▸ **Aim of the task**
In the entries that follow, find the word "trigonal" and report each line it is on.

= = =

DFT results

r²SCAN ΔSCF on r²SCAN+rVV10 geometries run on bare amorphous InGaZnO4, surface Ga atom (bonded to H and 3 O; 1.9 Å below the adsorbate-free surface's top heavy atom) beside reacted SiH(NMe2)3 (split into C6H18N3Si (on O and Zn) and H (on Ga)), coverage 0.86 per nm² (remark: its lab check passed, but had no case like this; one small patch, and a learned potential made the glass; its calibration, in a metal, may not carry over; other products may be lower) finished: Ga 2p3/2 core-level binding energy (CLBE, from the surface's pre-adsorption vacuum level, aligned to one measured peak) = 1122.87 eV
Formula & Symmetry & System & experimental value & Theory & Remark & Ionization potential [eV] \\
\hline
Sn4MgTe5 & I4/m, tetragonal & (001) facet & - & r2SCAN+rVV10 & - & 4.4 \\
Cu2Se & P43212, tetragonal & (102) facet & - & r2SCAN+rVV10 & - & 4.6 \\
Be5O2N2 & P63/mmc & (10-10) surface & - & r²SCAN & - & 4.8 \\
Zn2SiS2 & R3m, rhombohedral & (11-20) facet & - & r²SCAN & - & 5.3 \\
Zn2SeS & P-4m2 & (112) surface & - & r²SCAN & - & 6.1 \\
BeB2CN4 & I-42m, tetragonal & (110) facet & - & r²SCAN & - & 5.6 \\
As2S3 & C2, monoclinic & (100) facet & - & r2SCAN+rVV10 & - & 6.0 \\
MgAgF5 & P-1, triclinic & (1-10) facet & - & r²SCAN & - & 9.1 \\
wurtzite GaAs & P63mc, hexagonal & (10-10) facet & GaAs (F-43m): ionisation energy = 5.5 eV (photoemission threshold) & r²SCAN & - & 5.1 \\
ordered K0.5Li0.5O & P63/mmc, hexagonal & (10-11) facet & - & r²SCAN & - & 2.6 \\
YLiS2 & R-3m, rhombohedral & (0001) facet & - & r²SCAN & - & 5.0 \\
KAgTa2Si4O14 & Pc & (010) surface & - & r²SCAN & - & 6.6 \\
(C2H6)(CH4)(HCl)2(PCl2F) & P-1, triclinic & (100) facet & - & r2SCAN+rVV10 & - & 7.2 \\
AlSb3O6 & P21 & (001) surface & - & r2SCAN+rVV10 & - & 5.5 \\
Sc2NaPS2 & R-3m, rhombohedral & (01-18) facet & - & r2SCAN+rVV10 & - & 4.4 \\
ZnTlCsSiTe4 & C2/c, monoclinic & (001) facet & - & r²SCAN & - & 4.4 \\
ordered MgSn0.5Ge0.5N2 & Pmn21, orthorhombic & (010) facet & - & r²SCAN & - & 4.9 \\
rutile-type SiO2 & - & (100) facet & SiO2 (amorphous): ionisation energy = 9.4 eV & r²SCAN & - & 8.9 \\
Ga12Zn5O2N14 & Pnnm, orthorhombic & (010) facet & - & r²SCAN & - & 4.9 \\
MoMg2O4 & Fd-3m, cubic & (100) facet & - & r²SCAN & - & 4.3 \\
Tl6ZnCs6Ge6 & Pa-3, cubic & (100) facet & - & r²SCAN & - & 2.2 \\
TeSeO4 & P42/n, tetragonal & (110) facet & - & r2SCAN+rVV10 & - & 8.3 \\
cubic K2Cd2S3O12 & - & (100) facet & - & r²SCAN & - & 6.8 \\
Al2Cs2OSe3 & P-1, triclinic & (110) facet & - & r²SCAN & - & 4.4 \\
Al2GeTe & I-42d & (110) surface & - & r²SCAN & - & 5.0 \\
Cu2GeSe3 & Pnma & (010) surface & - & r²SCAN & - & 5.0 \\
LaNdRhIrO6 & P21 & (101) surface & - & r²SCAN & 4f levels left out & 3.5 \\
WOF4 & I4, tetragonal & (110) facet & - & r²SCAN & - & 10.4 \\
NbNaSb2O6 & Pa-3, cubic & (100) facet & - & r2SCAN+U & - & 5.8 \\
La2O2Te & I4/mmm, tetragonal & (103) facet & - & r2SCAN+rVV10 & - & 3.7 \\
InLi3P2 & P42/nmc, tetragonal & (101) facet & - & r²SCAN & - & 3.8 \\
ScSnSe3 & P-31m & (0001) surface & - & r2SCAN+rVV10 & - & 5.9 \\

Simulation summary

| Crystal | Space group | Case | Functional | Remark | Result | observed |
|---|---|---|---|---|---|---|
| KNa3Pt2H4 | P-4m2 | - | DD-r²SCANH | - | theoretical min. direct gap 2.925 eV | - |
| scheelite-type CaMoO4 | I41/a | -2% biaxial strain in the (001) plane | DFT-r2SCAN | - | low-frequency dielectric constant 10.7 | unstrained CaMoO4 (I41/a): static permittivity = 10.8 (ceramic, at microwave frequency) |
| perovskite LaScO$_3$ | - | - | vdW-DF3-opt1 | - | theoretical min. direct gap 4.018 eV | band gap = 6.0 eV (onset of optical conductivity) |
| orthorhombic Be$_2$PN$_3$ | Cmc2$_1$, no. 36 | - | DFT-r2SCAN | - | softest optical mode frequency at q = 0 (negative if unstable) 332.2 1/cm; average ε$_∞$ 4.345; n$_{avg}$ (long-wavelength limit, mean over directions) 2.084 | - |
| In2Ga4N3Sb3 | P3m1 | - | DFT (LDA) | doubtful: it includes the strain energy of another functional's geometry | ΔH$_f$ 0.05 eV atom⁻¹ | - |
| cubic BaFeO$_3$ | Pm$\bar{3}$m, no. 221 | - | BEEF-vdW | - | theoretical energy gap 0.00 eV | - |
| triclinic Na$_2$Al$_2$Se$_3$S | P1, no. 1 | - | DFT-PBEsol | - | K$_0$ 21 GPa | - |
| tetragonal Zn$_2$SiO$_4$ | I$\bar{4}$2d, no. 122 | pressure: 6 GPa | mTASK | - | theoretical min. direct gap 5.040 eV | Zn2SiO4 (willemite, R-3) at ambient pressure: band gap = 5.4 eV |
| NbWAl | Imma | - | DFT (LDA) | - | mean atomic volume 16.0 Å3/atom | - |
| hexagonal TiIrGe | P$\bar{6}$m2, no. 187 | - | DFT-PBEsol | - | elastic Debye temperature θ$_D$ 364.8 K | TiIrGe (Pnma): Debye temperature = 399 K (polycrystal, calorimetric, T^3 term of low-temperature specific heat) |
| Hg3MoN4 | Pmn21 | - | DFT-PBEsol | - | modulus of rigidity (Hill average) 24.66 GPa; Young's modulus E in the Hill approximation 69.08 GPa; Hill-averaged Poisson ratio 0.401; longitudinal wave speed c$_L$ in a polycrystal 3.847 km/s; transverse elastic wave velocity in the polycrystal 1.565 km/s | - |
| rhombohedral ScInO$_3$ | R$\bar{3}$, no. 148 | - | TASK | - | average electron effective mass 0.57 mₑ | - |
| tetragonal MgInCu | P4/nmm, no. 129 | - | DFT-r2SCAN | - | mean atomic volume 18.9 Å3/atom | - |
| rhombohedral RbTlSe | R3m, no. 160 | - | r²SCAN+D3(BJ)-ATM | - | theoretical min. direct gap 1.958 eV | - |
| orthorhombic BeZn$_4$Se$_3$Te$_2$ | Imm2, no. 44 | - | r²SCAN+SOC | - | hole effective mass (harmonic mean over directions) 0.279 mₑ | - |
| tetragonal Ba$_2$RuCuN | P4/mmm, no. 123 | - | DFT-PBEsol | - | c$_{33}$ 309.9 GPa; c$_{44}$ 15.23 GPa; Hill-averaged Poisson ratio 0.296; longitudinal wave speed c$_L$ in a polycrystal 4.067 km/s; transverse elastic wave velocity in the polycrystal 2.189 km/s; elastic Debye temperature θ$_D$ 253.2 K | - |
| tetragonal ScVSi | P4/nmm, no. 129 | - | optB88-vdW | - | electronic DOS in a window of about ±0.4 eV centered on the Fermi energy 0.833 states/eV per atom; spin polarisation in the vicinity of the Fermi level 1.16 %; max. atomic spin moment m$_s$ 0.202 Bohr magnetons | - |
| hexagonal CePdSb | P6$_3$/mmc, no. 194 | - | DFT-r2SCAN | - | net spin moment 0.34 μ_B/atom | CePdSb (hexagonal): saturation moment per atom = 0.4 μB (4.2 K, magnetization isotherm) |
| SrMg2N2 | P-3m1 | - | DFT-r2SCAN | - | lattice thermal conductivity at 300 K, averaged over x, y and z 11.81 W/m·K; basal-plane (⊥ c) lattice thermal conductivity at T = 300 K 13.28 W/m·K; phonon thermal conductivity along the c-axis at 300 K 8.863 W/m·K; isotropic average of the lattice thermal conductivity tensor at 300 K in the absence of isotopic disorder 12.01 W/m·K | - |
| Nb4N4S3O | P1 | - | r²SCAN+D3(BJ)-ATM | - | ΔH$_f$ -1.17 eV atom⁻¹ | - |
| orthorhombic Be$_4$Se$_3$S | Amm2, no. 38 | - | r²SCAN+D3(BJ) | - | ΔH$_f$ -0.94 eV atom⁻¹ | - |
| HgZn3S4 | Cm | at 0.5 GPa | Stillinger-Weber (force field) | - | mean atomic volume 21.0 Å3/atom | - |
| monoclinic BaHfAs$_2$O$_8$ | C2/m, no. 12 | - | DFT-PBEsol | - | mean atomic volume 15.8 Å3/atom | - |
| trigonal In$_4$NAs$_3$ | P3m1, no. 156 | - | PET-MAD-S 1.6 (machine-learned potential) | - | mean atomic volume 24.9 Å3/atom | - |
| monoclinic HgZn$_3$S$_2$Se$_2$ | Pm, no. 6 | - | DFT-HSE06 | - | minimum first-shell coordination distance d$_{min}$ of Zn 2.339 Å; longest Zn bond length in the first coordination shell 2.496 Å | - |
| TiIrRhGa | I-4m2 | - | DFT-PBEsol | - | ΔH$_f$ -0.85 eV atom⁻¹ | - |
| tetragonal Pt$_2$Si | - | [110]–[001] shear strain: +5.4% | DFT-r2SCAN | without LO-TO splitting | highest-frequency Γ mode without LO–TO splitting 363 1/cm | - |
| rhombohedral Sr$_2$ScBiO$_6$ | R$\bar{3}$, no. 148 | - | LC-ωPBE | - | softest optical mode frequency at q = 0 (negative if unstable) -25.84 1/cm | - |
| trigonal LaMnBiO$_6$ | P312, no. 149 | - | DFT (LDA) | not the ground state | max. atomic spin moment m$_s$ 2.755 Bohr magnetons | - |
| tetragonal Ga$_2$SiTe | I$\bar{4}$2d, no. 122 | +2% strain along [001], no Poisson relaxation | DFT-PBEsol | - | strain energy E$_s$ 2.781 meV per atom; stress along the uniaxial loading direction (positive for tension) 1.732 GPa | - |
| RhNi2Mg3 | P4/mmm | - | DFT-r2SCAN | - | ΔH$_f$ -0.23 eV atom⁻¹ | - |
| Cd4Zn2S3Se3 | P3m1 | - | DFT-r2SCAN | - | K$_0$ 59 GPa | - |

= = =

▸ **Answer space**
| trigonal In$_4$NAs$_3$ | P3m1, no. 156 | - | PET-MAD-S 1.6 (machine-learned potential) | - | mean atomic volume 24.9 Å3/atom | - |
| trigonal LaMnBiO$_6$ | P312, no. 149 | - | DFT (LDA) | not the ground state | max. atomic spin moment m$_s$ 2.755 Bohr magnetons | - |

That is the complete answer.